Sometimes though, his movies just go through his familiar motions to no avail. For much of “Wonder Wheel’s” running time, this feels like Woody Allen-light. Kate Winslet plays Ginny. She’s an inspiring actress whose career went nowhere. (get it?) She’s married to Humpty (Belushi) and her married life in unsatisfying (get it?) Ginny’s first marriage failed because she cheated on her spouse, (get it?) and her son from her first marriage lives with Humpty and his daughter from his first marriage, Carolina (Temple). One day, walking on the beach, Ginny meets Mickey Rubin (Timberlake) a lifeguard. Both of them become attracted to each other, despite Ginny being much older than Mickey and already married. No matter, Mickey really likes her and an affair ensues. True Woody Allen fans probably aren’t surprised by any of this, they probably won’t be surprised the moment Mickey coincidentally meets Carolina, he falls for her too!
For much of the running time, “Wonder Wheel” plays like a typical, yet uninspired Allen film. He seems go in circles as Ginny realizes Carolina likes Mickey, and the all-too-familiar family arguments Allen usually writes come into play. I will admit there were moments that made me laugh out-loud. The film is set in 1950’s New York City and that provides for some catchy music, unique costumes and a fun style. The cinematography by Vittorio Storaro creates a bright, dreamy 1950’s Coney Island, which fits the mood perfectly. What also makes this stretch of the film bearable is just how well Allen’s actors are. This is some of the best character work by Winslet that I’ve seen in a while and that’s saying something since she’s always strong. Justin Timberlake is really funny here, and his narration of events fits the style of the film well. Jim Belushi provides some good laughs and I generally liked his work here. Juno Temple has played characters like this before, but that doesn’t mean that she’s bad at it.

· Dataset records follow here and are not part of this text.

Relaxed structures from a DFT study of NH on Se's site in free-standing monolayer 1T-PtSe2

They can include metastable forms and reference structures, such as a clean host or a free molecule. Learned potentials proposed many of the starting structures, and made any amorphous part.

A slab (HNPt25Se49, charge +2), relaxed in r2SCAN+rVV10:
76
Lattice="18.4222 0 0 -9.2111 15.9541 0 0 0 19" pbc="T T F"
Se 17.081 1.479 7.728
Se -0.11 3.612 7.726
Se 2.024 0.958 8.106
Se 3.677 4.217 8.257
Se 1.789 7.392 8.299
Se 5.546 13.901 8.302
Se 9.24 13.852 8.258
Se 5.571 1.032 8.359
Se 9.228 1.059 8.413
Se 12.912 1.111 8.36
Se 7.373 4.235 8.387
Se 11.066 4.25 8.435
Se 14.74 4.252 8.41
Se -1.875 7.407 8.357
Se 5.506 7.438 8.352
Se 9.216 7.442 8.396
Se 12.905 7.436 8.434
Se -3.672 10.624 8.412
Se -0.016 10.641 8.35
Se 3.666 10.647 8.352
Se 11.072 10.643 8.387
Se 7.365 10.658 8.353
Se -5.477 13.804 8.359
Se -1.826 13.818 8.406
Se 1.831 13.839 8.351
Pt 0.054 0.143 9.377
Pt 1.746 3.073 9.376
Pt -1.772 3.15 9.554
Pt 3.645 6.327 9.617
Pt 7.396 12.826 9.618
Pt -5.507 15.943 9.641
Pt 11.075 0.001 9.708
Pt 14.75 0.047 9.656
Pt 5.494 3.178 9.653
Pt 9.206 3.19 9.733
Pt 12.916 3.2 9.745
Pt -0.035 6.347 9.653
Pt 7.35 6.379 9.691
Pt 11.045 6.386 9.745
Pt 14.74 6.359 9.743
Pt 1.829 9.546 9.656
Pt -5.528 9.577 9.732
Pt -1.832 9.553 9.706
Pt 5.518 9.578 9.665
Pt 9.204 9.59 9.692
Pt -7.375 12.798 9.654
Pt -3.675 12.755 9.723
Pt 0.016 12.754 9.709
Pt 3.701 12.788 9.657
Pt -1.83 15.95 9.723
N 0.034 2.108 10.255
Se 1.76 5.145 10.831
Se 7.478 15.048 10.833
Se 3.538 2.17 10.882
Se 0.012 8.431 10.937
Se 3.758 14.919 10.939
Se -7.479 14.997 10.883
Se 7.327 2.138 11.029
Se 14.861 2.146 10.981
Se -1.796 5.203 10.979
Se 5.473 5.304 10.971
Se 9.181 5.327 11.045
Se 3.67 8.455 10.963
Se 7.348 8.521 10.997
Se 11.031 8.53 11.045
Se -5.557 11.73 11.028
Se -1.819 11.674 11.043
Se 1.886 11.674 10.983
Se 5.566 11.739 10.964
Se 9.197 11.753 10.972
Se -3.698 14.898 11.044
Se 0.033 14.882 11.044
Se 11.068 2.124 11.059
Se 12.894 5.319 11.083
Se -3.674 8.497 11.057
H 0.109 2.067 11.274

A slab (HNPt25Se49, charge +2), relaxed in r2SCAN+rVV10:
76
Lattice="18.4222 0 0 -9.2111 15.9541 0 0 0 19" pbc="T T F"
Se 1.908 0.981 7.77
Se 0.014 4.23 7.789
Se 11.039 4.21 7.831
Se 3.654 4.276 7.777
Se -1.839 7.445 7.787
Se 9.186 7.421 7.789
Se 12.897 7.411 7.775
Se 1.842 7.474 7.795
Se 5.51 7.464 7.814
Se 11.044 10.61 7.756
Se -3.672 10.651 7.806
Se 0.007 10.662 7.838
Se 7.358 10.686 7.844
Se -5.482 13.866 7.846
Se 5.443 1.045 7.92
Se 9.178 1.043 7.869
Se 12.936 1.043 7.874
Se 16.695 1.065 7.937
Se 7.32 4.231 7.864
Se 14.757 4.231 7.86
Se 3.69 10.673 7.856
Se -1.842 13.842 7.877
Se 1.853 13.841 7.882
Se 5.553 13.86 7.905
Se 9.181 13.921 7.9
Pt -1.839 3.222 9.118
Pt 1.865 3.173 9.066
Pt 5.49 3.212 9.114
Pt 0.006 6.383 9.104
Pt 3.669 6.395 9.123
Pt 7.352 6.371 9.131
Pt 11.043 6.366 9.111
Pt 14.735 6.369 9.116
Pt -1.839 9.57 9.133
Pt 9.204 9.559 9.116
Pt 12.897 9.551 9.097
Pt 11.058 12.719 9.105
Pt 11.058 0.011 9.193
Pt 14.792 0.019 9.225
Pt 9.174 3.193 9.161
Pt 12.906 3.198 9.159
Pt 1.844 9.587 9.154
Pt 5.527 9.588 9.162
Pt -3.682 12.753 9.176
Pt 0.003 12.772 9.19
Pt 3.698 12.783 9.204
Pt 7.39 12.791 9.216
Pt -1.876 15.952 9.212
Pt 0.146 0.013 9.274
Pt -5.589 15.908 9.285
N 0.956 1.759 10.417
Se 1.828 5.283 10.421
Se -3.692 8.487 10.429
Se -0.002 8.491 10.449
Se 11.053 8.488 10.419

Near the end of the film, the movie takes a dark turn. Some may think the film picks up with an ending nobody saw coming. If you’re a seasoned Allen fan, this ending won’t surprise you. Those who saw and enjoyed “Crimes and Misdemeanors,” “Match Point” and “Cassandra’s Dream” probably won’t be phased. Allen's movies have taken a dark turn before, his characters have sold their souls to The Devil before. For me, “Wonder Wheel” feels like Woody Allen on auto-pilot, even with the dramatic shift in tone right at the end. I think the actors sell it well enough, so I didn’t hate the ending, nor did I hate the experience. I just think Allen is better than this. Even when making one new movie a year, he’s still capable of standing in one spot, stuck in park when he’s ready to accelerate. “Wonder Wheel” is one of those movies.
In recent years, Woody Allen has gone up and down with the quality of his films. Last year’s “Café Society” wasn’t a film I reviewed for the site last year, but I did enjoy it once I caught up with it and I liked it much better than “Irrational Man” and “Magic In The Moonlight” the two years prior. I loved “Blue Jasmine,” which I thought made up for “To Rome With Love” before it. Still, my favorite Woody Allen film of the 2010’s so far is easily “Midnight In Paris” and I think perhaps Allen should make another high-concept comedy set in Europe. For now, “Wonder Wheel” maybe minor key Allen, but he somehow made most of it work. He’ll bump back up again, maybe next year, maybe the year after.